Sunday, October 17, 2010

i was losing it

when I was at the all staff work meeting last Friday. It was all in Japanese for two hours and I got really uncomfortable and wanted to cry.

I tend to feel like that when I am very exhausted. So it wasn't anyone's fault, it was all me..

I knew it wasn't about the language too, because it is not the first time for me to be in a meeting like that. On the first day of work, other than I was being introduced in front of 70, 80 teachers that morning, I did about the same thing - I sat there trying to guess what was going on. It was a shorter one, but that Monday morning I was very excited and didn't feel dizzy at all.

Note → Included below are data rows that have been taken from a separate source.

Relaxed structures: Sc4HfTiIr6

Biaxial strain was applied to Sc4HfTiIr6 in the (100) plane. Positive strain is tensile. Indices refer to the conventional cell of the ordered crystal (C2/m). The atoms and the rest of the lattice relaxed, so that the only stress is the imposed one.

Sc4HfTiIr6 (C2/m), relaxed in HSEsol:
{"group": "C2/m", "cell": {"a": 8.719, "b": 6.777, "c": 6.864, "beta": 108.49}, "sites": [["Hf", "2b", 0, 0.5, 0], ["Ir", "4e", 0.25, 0.25, 0], ["Ir", "8j", 0.0812, 0.2427, 0.3245], ["Sc", "4i", 0.1656, 0.5, 0.6632], ["Sc", "4i", 0.1666, 0, 0.666], ["Ti", "2a", 0, 0, 0]]}

Sc4HfTiIr6 (C2/m), -1% biaxial strain in the (100) plane, relaxed in r2SCAN:
{"group": "C2/m", "cell": {"a": 8.886, "b": 6.745, "c": 6.869, "beta": 108.31}, "sites": [["Hf", "2b", 0, 0.5, 0], ["Ir", "4e", 0.25, 0.25, 0], ["Ir", "8j", 0.081, 0.2436, 0.3252], ["Sc", "4i", 0.1662, 0.5, 0.6637], ["Sc", "4i", 0.1666, 0, 0.6667], ["Ti", "2a", 0, 0, 0]]}

Sc4HfTiIr6 (C2/m), -1% biaxial strain in the (100) plane, relaxed in PBEsol:
{"group": "C2/m", "cell": {"a": 8.83, "b": 6.692, "c": 6.824, "beta": 108.25}, "sites": [["Hf", "2b", 0, 0.5, 0], ["Ir", "4e", 0.25, 0.25, 0], ["Ir", "8j", 0.0813, 0.2435, 0.3261], ["Sc", "4i", 0.1662, 0.5, 0.6638], ["Sc", "4i", 0.1667, 0, 0.6668], ["Ti", "2a", 0, 0, 0]]}

Sc4HfTiIr6 (C2/m), -1% biaxial strain in the (100) plane, relaxed in HSE06:
{"group": "C2/m", "cell": {"a": 8.853, "b": 6.75, "c": 6.852, "beta": 108.36}, "sites": [["Hf", "2b", 0, 0.5, 0], ["Ir", "4e", 0.25, 0.25, 0], ["Ir", "8j", 0.0809, 0.2425, 0.3245], ["Sc", "4i", 0.1658, 0.5, 0.6631], ["Sc", "4i", 0.1668, 0, 0.6663], ["Ti", "2a", 0, 0, 0]]}

Sc4HfTiIr6 (C2/m), -1% biaxial strain in the (100) plane, relaxed in HSEsol:
{"group": "C2/m", "cell": {"a": 8.782, "b": 6.71, "c": 6.797, "beta": 108.36}, "sites": [["Hf", "2b", 0, 0.5, 0], ["Ir", "4e", 0.25, 0.25, 0], ["Ir", "8j", 0.0809, 0.2423, 0.3248], ["Sc", "4i", 0.1656, 0.5, 0.6629], ["Sc", "4i", 0.1669, 0, 0.6663], ["Ti", "2a", 0, 0, 0]]}

Sc4HfTiIr6 (C2/m), -0.5% biaxial strain in the (100) plane, relaxed in r2SCAN:
{"group": "C2/m", "cell": {"a": 8.851, "b": 6.779, "c": 6.904, "beta": 108.41}, "sites": [["Hf", "2b", 0, 0.5, 0], ["Ir", "4e", 0.25, 0.25, 0], ["Ir", "8j", 0.0811, 0.2437, 0.325], ["Sc", "4i", 0.1662, 0.5, 0.6637], ["Sc", "4i", 0.1664, 0, 0.6665], ["Ti", "2a", 0, 0, 0]]}

Sc4HfTiIr6 (C2/m), -0.5% biaxial strain in the (100) plane, relaxed in PBEsol:
{"group": "C2/m", "cell": {"a": 8.794, "b": 6.726, "c": 6.859, "beta": 108.38}, "sites": [["Hf", "2b", 0, 0.5, 0], ["Ir", "4e", 0.25, 0.25, 0], ["Ir", "8j", 0.0814, 0.2437, 0.3259], ["Sc", "4i", 0.1662, 0.5, 0.6639], ["Sc", "4i", 0.1665, 0, 0.6666], ["Ti", "2a", 0, 0, 0]]}

Sc4HfTiIr6 (C2/m), -0.5% biaxial strain in the (100) plane, relaxed in HSE06:
{"group": "C2/m", "cell": {"a": 8.822, "b": 6.784, "c": 6.886, "beta": 108.43}, "sites": [["Hf", "2b", 0, 0.5, 0], ["Ir", "4e", 0.25, 0.25, 0], ["Ir", "8j", 0.081, 0.2427, 0.3244], ["Sc", "4i", 0.1658, 0.5, 0.6633], ["Sc", "4i", 0.1666, 0, 0.6662], ["Ti", "2a", 0, 0, 0]]}

Sc4HfTiIr6 (C2/m), -0.5% biaxial strain in the (100) plane, relaxed in HSEsol:
{"group": "C2/m", "cell": {"a": 8.751, "b": 6.744, "c": 6.831, "beta": 108.43}, "sites": [["Hf", "2b", 0, 0.5, 0], ["Ir", "4e", 0.25, 0.25, 0], ["Ir", "8j", 0.0811, 0.2425, 0.3246], ["Sc", "4i", 0.1656, 0.5, 0.6631], ["Sc", "4i", 0.1668, 0, 0.6661], ["Ti", "2a", 0, 0, 0]]}

Sc4HfTiIr6 (C2/m), +0.5% biaxial strain in the (100) plane, relaxed in r2SCAN:
{"group": "C2/m", "cell": {"a": 8.783, "b": 6.847, "c": 6.973, "beta": 108.55}, "sites": [["Hf", "2b", 0, 0.5, 0], ["Ir", "4e", 0.25, 0.25, 0], ["Ir", "8j", 0.0814, 0.244, 0.3246], ["Sc", "4i", 0.1661, 0.5, 0.6639], ["Sc", "4i", 0.1662, 0, 0.6661], ["Ti", "2a", 0, 0, 0]]}

Sc4HfTiIr6 (C2/m), +0.5% biaxial strain in the (100) plane, relaxed in PBEsol:
{"group": "C2/m", "cell": {"a": 8.724, "b": 6.794, "c": 6.928, "beta": 108.57}, "sites": [["Hf", "2b", 0, 0.5, 0], ["Ir", "4e", 0.25, 0.25, 0], ["Ir", "8j", 0.0816, 0.244, 0.3256], ["Sc", "4i", 0.1661, 0.5, 0.6641], ["Sc", "4i", 0.1662, 0, 0.6662], ["Ti", "2a", 0, 0, 0]]}

Sc4HfTiIr6 (C2/m), +0.5% biaxial strain in the (100) plane, relaxed in HSE06:
{"group": "C2/m", "cell": {"a": 8.76, "b": 6.853, "c": 6.956, "beta": 108.54}, "sites": [["Hf", "2b", 0, 0.5, 0], ["Ir", "4e", 0.25, 0.25, 0], ["Ir", "8j", 0.0812, 0.2431, 0.3241], ["Sc", "4i", 0.1659, 0.5, 0.6636], ["Sc", "4i", 0.1663, 0, 0.6659], ["Ti", "2a", 0, 0, 0]]}

Sc4HfTiIr6 (C2/m), +0.5% biaxial strain in the (100) plane, relaxed in HSEsol:
{"group": "C2/m", "cell": {"a": 8.687, "b": 6.811, "c": 6.9, "beta": 108.54}, "sites": [["Hf", "2b", 0, 0.5, 0], ["Ir", "4e", 0.25, 0.25, 0], ["Ir", "8j", 0.0813, 0.2429, 0.3244], ["Sc", "4i", 0.1657, 0.5, 0.6634], ["Sc", "4i", 0.1665, 0, 0.6658], ["Ti", "2a", 0, 0, 0]]}

Sc4HfTiIr6 (C2/m), +1% biaxial strain in the (100) plane, relaxed in r2SCAN:
{"group": "C2/m", "cell": {"a": 8.749, "b": 6.881, "c": 7.008, "beta": 108.61}, "sites": [["Hf", "2b", 0, 0.5, 0], ["Ir", "4e", 0.25, 0.25, 0], ["Ir", "8j", 0.0815, 0.2441, 0.3244], ["Sc", "4i", 0.1661, 0, 0.6659], ["Sc", "4i", 0.1661, 0.5, 0.664], ["Ti", "2a", 0, 0, 0]]}

Sc4HfTiIr6 (C2/m), +1% biaxial strain in the (100) plane, relaxed in PBEsol:
{"group": "C2/m", "cell": {"a": 8.689, "b": 6.828, "c": 6.962, "beta": 108.64}, "sites": [["Hf", "2b", 0, 0.5, 0], ["Ir", "4e", 0.25, 0.25, 0], ["Ir", "8j", 0.0817, 0.2442, 0.3254], ["Sc", "4i", 0.1661, 0, 0.666], ["Sc", "4i", 0.1661, 0.5, 0.6642], ["Ti", "2a", 0, 0, 0]]}

Sc4HfTiIr6 (C2/m), +1% biaxial strain in the (100) plane, relaxed in HSE06:
{"group": "C2/m", "cell": {"a": 8.728, "b": 6.887, "c": 6.99, "beta": 108.58}, "sites": [["Hf", "2b", 0, 0.5, 0], ["Ir", "4e", 0.25, 0.25, 0], ["Ir", "8j", 0.0813, 0.2433, 0.324], ["Sc", "4i", 0.1659, 0.5, 0.6637], ["Sc", "4i", 0.1662, 0, 0.6658], ["Ti", "2a", 0, 0, 0]]}

Sc4HfTiIr6 (C2/m), +1% biaxial strain in the (100) plane, relaxed in HSEsol:
{"group": "C2/m", "cell": {"a": 8.655, "b": 6.845, "c": 6.934, "beta": 108.58}, "sites": [["Hf", "2b", 0, 0.5, 0], ["Ir", "4e", 0.25, 0.25, 0], ["Ir", "8j", 0.0814, 0.2431, 0.3243], ["Sc", "4i", 0.1657, 0.5, 0.6636], ["Sc", "4i", 0.1663, 0, 0.6657], ["Ti", "2a", 0, 0, 0]]}

Sc4HfTiIr6 (C2/m), +1% biaxial strain in the (100) plane, other dimensions held, relaxed in r2SCAN:
{"group": "C2/m", "cell": {"a": 8.826, "b": 6.881, "c": 7.008, "beta": 108.65}, "sites": [["Hf", "2b", 0, 0.5, 0], ["Ir", "4e", 0.25, 0.25, 0], ["Ir", "8j", 0.0813, 0.244, 0.324], ["Sc", "4i", 0.1661, 0, 0.6661], ["Sc", "4i", 0.1662, 0.5, 0.6641], ["Ti", "2a", 0, 0, 0]]}

Sc4HfTiIr6 (C2/m), +1% biaxial strain in the (100) plane, other dimensions held, relaxed in PBEsol:
{"group": "C2/m", "cell": {"a": 8.767, "b": 6.828, "c": 6.962, "beta": 108.66}, "sites": [["Hf", "2b", 0, 0.5, 0], ["Ir", "4e", 0.25, 0.25, 0], ["Ir", "8j", 0.0815, 0.2441, 0.325], ["Sc", "4i", 0.1661, 0, 0.6662], ["Sc", "4i", 0.1662, 0.5, 0.6642], ["Ti", "2a", 0, 0, 0]]}

Sc4HfTiIr6 (C2/m), +1% biaxial strain in the (100) plane, other dimensions held, relaxed in HSE06:
{"group": "C2/m", "cell": {"a": 8.799, "b": 6.887, "c": 6.99, "beta": 108.66}, "sites": [["Hf", "2b", 0, 0.5, 0], ["Ir", "4e", 0.25, 0.25, 0], ["Ir", "8j", 0.0812, 0.2432, 0.3237], ["Sc", "4i", 0.166, 0.5, 0.6638], ["Sc", "4i", 0.1662, 0, 0.666], ["Ti", "2a", 0, 0, 0]]}

Sc4HfTiIr6 (C2/m), +1% biaxial strain in the (100) plane, other dimensions held, relaxed in HSEsol:
{"group": "C2/m", "cell": {"a": 8.729, "b": 6.845, "c": 6.934, "beta": 108.67}, "sites": [["Hf", "2b", 0, 0.5, 0], ["Ir", "4e", 0.25, 0.25, 0], ["Ir", "8j", 0.0813, 0.243, 0.324], ["Sc", "4i", 0.1658, 0.5, 0.6636], ["Sc", "4i", 0.1663, 0, 0.6659], ["Ti", "2a", 0, 0, 0]]}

Last Friday was my three-week mark. I was very exhausted and have been having too little sleep or food to be honest.

My first week of work has an easy schedule, I went around to meet teachers and tried to remember kids' name when they are being introduced to the new Risa Sensei (teacher). I fought with the wireless at school and in the apartment. My dell was not picking up any signals while my co-workers with light and pretty Fujitsu laptops were just cruising away on the internet anywhere at school.

I somehow found a hot spot near the window in my tatami bedroom. But because I sat there with a bad posture and blood circulation, and constantly being freaked out by the gecko outside my window... going on to the internet wasn't really a fun experience anymore.

1 comment:

Polly said...

That reminds me of when we were at HK Disney Land and we went on a little boat and the guide was speaking Mandarin and Becky and I had no clue what was going on. Everyone was looking in the water and screaming and falling on each other and we just screamed too, not knowing what was going to happen. It was fun though and not stressful because it wasn't a job and we didn't have to know what was going on. It will get easier and better, your doing great!!